One new artwork in the Leu Building parking lot on Marshall Street will be by New Orleans Airlift, and will be contained in what is essentially a shed on stilts.

"You walk into it and there's ropes and wheels and levers," Thompson said. "You can get in there and play and ring, and it's a big percussive instrument, basically."

A second solar-powered sound artwork, Sun Boxes by Craig Colorusso, will be installed at Colegrove Park on North Church Street.

"It's beautiful and it turns into an orchestration of speakers, 18 or 20 units, but they're all driven by the sun," Smallwood said. "It will morph over the course of the day as the sun changes."

The museum hopes that the steeple artwork encourages museum visitors to stay in North Adams after it closes, grab dinner, and stay for the show.

"Stick around a little longer," Thompson said.


Several downtown locations have been identified to add retail and pop-up programming this summer — 87 Main St., the Leu Building parking lot, Colegrove Park, and the former Sleepy's mattress store.

The parking lot of the Leu Building, which is owned by Mass MoCA, is at the corner of Marshall and Main streets and will see a mix of food trucks and retail. The museum plans to install three tents and a sound artwork at that corner, provide lighting and water, and turn it over to local businesses.

"It's essentially whatever they want to put in there.
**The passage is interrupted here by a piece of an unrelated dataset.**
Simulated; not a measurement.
{"formula": "Cr3Al4", "space_group": "I4/mmm", "property": "surface energy and work function", "of": {"face": "(1 0 1)", "termination": "Al, with Cr at 0.45 Å and Al at 0.85 Å beneath it as cut"}, "method": {"name": "r²SCAN on a slab", "program": "dft", "known_error": "In our r²SCAN tests on four faces of Fe and Ni, work functions were 0.25 to 1.0 eV too low, and Fe's mean surface energy matched measurement; other magnets' are untested."}, "notes": ["The slab was started in the crystal's magnetic order, and no other was tried at the face.", "The surface stress is rough: in our test on one face of a metal, it went from 0.8 to 1.9 N/m with the mesh and the thickness.", "The moments are sizes, for each element's outermost atoms, however deep those lie. Each is within a sphere whose radius is about 0.4 of its atom's shortest bond, so a change in that bond at the face changes the value by that alone.", "The slab is bare and stoichiometric. A learned potential (PET-OMat) chose its cut and starting positions, from which r²SCAN relaxed it. A reconstruction may have been missed, and no other thickness was tried.", "The remaining notes are on the crystal's structure and ground state.", "r²SCAN puts the magnetic metals Cr, Fe and Co too low in energy beside many of their compounds, so one that has been made can seem unstable, most of all where that element is among its competing phases.", "r²SCAN can give a metal moments that are too large, or that the real one lacks, and can choose the wrong order."], "values": {"surface_energy_J_per_m2": 1.84, "work_function_eV": 4.22, "tensile_surface_stress_averaged_over_directions_N_per_m": 1.4, "outer_atoms_move_out_from_slab_middle_A": {"Al": 0.08}, "moment_within_spheres_of_topmost_atoms_μB": {"Cr": 3.49}, "their_moment_within_spheres_in_the_crystal_μB": {"Cr": 2.1}}, "structure": {"cell": {"a": 3.032, "c": 21.044}, "sites": [["Cr", "2a", 0, 0, 0], ["Cr", "4e", 0, 0, 0.2814], ["Al", "4e", 0, 0, 0.1485], ["Al", "4e", 0, 0, 0.4308]], "relaxed_in": "r²SCAN", "starting_structure": "a calculated one from the Alexandria database", "slab": {"atoms": 56, "thickness_A": 12.0, "surface_cell": {"a": 3.03, "b": 21.26, "gamma": 90.0}}}, "ground_state": {"method": "r²SCAN", "program": "dft", "energy_above_hull_meV_per_atom": 115, "magnetic_order": "antiferromagnetic"}, "notes_on_the_results": {"notes": ["The cut breaks 27.9 Al–Al (2.72 to 3.03 Å), 24.8 Cr–Al (2.59 to 2.60 Å) and 15.5 Cr–Cr (2.52 to 3.03 Å) bonds per nm², for the two new faces together.", "Another cut of this face gives 1.86 J/m²."]}, "run_times": {"this_property": ["The learned potential PET-OMat, first guess at the structure, which DFT may not use (14 atoms): 11 s on 4 vCPUs (AMD EPYC).", "The learned potential PET-OMat, screening and relaxations of candidate slabs, 4 runs: from 50 s (at most 96 atoms, 1 face) to 2.2 min (at most 96 atoms, 11 faces) on 16 vCPUs (AMD EPYC), summing to 5.2 min.", "r²SCAN relaxation in a fixed cell, 5 runs (spin-polarised, cell with vacuum): from 26 s (14 atoms, 144 k-points, 4 steps) to 8.8 min (56 atoms, 24 k-points, 7 steps) on 16 vCPUs (Intel Xeon), summing to 19 min.", "r²SCAN single point, 8 runs (spin-polarised): from 11 s (14 atoms, 1,296 k-points) to 7.4 min (56 atoms, 54 k-points, cell with vacuum) on 16 vCPUs, summing to 18 min.", "Together these used 11 vCPU-hours.", "These runs were for 5 cuts of its faces together."]}}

Hopefully it's stuff that will attract people," Thompson said.

The fence that currently encompasses the southern border of Mass MoCA's campus will be removed to encourage more foot traffic toward the downtown, and the area will receive some beautification.

"Essentially make the walk more pleasant and attractive from the parking lot to the downtown," Thompson said.

The former Sleepy's will be geared toward relaxation with open hours every Friday through Sunday, free of charge.

"Sleepy's is such a huge empty space that it's a good one to have filled for the summer. It's going to a very low key. Play foosball, take out a chess set, or read a book," said Suzy Helme, the city's director of community events.

At Colegrove Park, there will be a free concert held on the first Saturday of every summer month from 2 to 5 p.m. The series begins on June 10.

Each Thursday on which there is DownStreet Art, there will be a movie in the park, and North Adams Yoga will hold free classes there every Sunday.

The vacant space at 87 Main St. will be occupied by a number of local retailers throughout the summer.

Lamb said there's still more of North Adams to be discovered by visitors and locals.

"Increased foot traffic, creative ways of using empty spaces, and increased business for our existing downtown restaurants and retail are the ultimate goals," Lamb said.